How to deal with music/film title in another language of the speaker?

Hello everyone,

I was playing with my Alexa assistant ( sorry I have one) and it’s difficult to ask to play a music title if it’s in english (I’m french). An example ?
Alexa joue moi le morceau ‘Promises’ ? -> Alexa play “promises” title ?

So I wonder how "Common voice " will deal with specific expressions/words like music title, films title which are not in the language of the speaker ?

Thanks all,

David.

Hello bidouilles,

In my opinion, the goal of Common Voice is to gather datasets for separated languages.

I think being able to indentify the original language of words should be a feature of the trained model and not be an inherent feature of the dataset.

I don’t think we should have sentences in French with English, Italian, Spanish, German, Polish, Russian, Chinese etc … expressions other that city names or stuff like that.

It is up to the AI to have a global knowledge of speech that includes an understanding of all the learnt languages, and then be able in the same sentence to find which word is being spoken.

Otherwise each word of every language should be in the corpus of each language for it could be learned by all language-dependant AIs.

To be shorter, I think the problem does not come from the way we gather data, but how we model our systems.

This is only my opinion but I am very interested in what others may think about this issue.

Luc.

I don’t share your opinion Luc because it depends a lot on the Ai model. I think this is hard to mix different language in a sentence whatever your architecture choice but you cannot detect the language of each word.
It’s not so hard if you limit your learnt corpus to specific expression, a little bit like when you program a chabot, you have to define all the specific expression that anyone use.

So you suggest to add the vocabulary of every language in the corpus of French in order to be able to understand every word of every language ?

As of today, Speech Recognition Engines are trained on independant languages. In my opinion, the problem does not come from the fact that French sentences don’t have foreign expressions, but from the fact that the current AIs we developped don’t have a global understanding of speech.

I think the goal of Common Voice is to have independant datasets for each language, and if an AI developper wants to have an AI able to understand English expressions inside French sentences then it is up to him to develop a solution that combines an English model with a French one.

The way we collect data today should not be biased by the limitations of the state of the art of today.

The problem I have with adding foreign expressions in French is that CV tries to gather datasets specific to each language and adding foreign expressions in the sentences would lead the foreign words to be added in the French vocabulary like if they were French, and they are not.

So at the end of the day, we try to have independant datasets but in the same time we are creating a global vocabulary including every language instead of a specific French vocabulary.

Foreign expressions should stay considered as foreign expressions.

The ideal we should aim at in my opinion is to have independant vocabularies and then merge them at training time if you need to be able to understand mixed sentences.

What I am trying to say is that, yes in real life we often mix the languages in one sentence, there are no clear boundaries between languages.
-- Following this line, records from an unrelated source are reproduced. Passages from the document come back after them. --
# Learned estimates of DFT results for materials that may not exist

When amorphous Te55Ge38As7 is calculated with ML-r²SCAN+rVV10 (remark: a learned potential made the glass), the formation energy is 0.07 eV/atom.
When monoclinic Ba3IrIn(001) in P21/c is calculated with ML-DFT (r2SCAN), the work function is 2.25 eV.
We ran ML-DFT (r2SCAN) on a single Co ↔ Cu site swap in monoclinic CoCu3Ge4 in P21/m (charge: 0) and found that its energy to exchange two nearby atoms is 0.18 eV.
We ran ML-r²SCAN with hybrid band edges on amorphous Si0.6Ba0.4O1.6 on Si3Ge (remark: a learned potential made the glass; this method failed a lab check) and found that its electron barrier is 2.38 eV.
We ran ML-hybrid DFT (HSE06) on rhombohedral KDyS2 in R-3m and found that its electronic permittivity is 4.39.
We ran ML-DFT (r2SCAN) on monoclinic CsCuO(O2) in P21/c and found that its mean linear thermal expansion at 300 K is 24.5 ppm/K.
When largely disordered BeHf deposited on ZrO2 is calculated with ML-DFT (r2SCAN) (remark: a learned potential made the glass; this method failed a lab check), the effective work function is 3.61 eV.
We ran ML-r²SCAN+rVV10 on Ca3SiO (110) (Pnma) grown on Ru (0001) (P63/mmc) (remark: this method failed a lab check) and found that its work of separation is 2.36 J/m².
We ran ML-DFT (r2SCAN) on monoclinic FrKOs2Se6 in P21 and found that its mean electron mass is 2.00 electron masses.
We ran ML-r²SCAN+rVV10, quasi-harmonic to first order on tetragonal Pd5SnGe in P4/mmm and found that its mean linear thermal expansion at 300 K by r2SCAN is 11.9 10⁻⁶/K.
When YF3 (010) (Pnma) on Cu3NbS4 (110) (P-43m) is calculated with ML-r²SCAN+rVV10 with HSE06 band edges, the valence offset (film less substrate) is -5.34 eV.
When amorphous Se70Si17Sb13 is calculated with ML-DFT (r2SCAN) (remark: a learned potential made the glass), the static dielectric constant is 10.4.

But actually the way we model speech today has boudaries and that’s why we have so much trouble when using foreign expressions.

The problem does not come from the data, but from the way we model speech.

Still I understand we could have a different opinion on this issue.

I didn’t propose anything I just said “think about how to solve this issue” and apparently Amazon did not solve this problem !
And that does not turn around french language but rather about english because english is everywhere. And many (most of) people doesn’t speak english with the accent.
I don’t have the answer.
When you talk about “The problem does not come from the data, but from the way we model speech.” you talk about AI model ?

I understand what you mean by “people don’t speak with the accent”.
I would say that in the ideal world, we should have people with every accent for all languages on Common Voice.

For example, it is also important that people with English, Spanish etc … accent speak the French sentences. This way your AI would be able to understand people speaking in French even with a foreign accent.

I think the solution to understand English expressions with French accent would be to have French people contributing to the English dataset of Common Voice, and not adding English expressions in the French dataset.
A lot of people like myself used to do it before Common Voice allowed to gather a French dataset.

By working this way we would still have very independant datasets and with a variety of accents in each of them.

When I say “The problem does not come from the data, but from the way we model speech.” I indeed mean that in my opinion the problem comes from the architectures of our neural netwoks.
We currently have great solutions for SR but not being able to go cross-language in the same sentence is an actual limitation of today’s approach.

I think the state of the art today in Speech Recognition is to have a model for each language, but it might probably change in the future.

So English expressions with French accent should be in the English dataset, and if you want an AI to understand English expressions inside French sentences, then i don’t think you should need a specific dataset being cross-language, but you should have to train a model that has an understanding of French and English, knowing how to recognise both.

This way this model would be able to recognise a mixed sentence, even if the speaker is saying French-English expressions with a Japanese accent.

thank u to all who answered i was looking for the answers.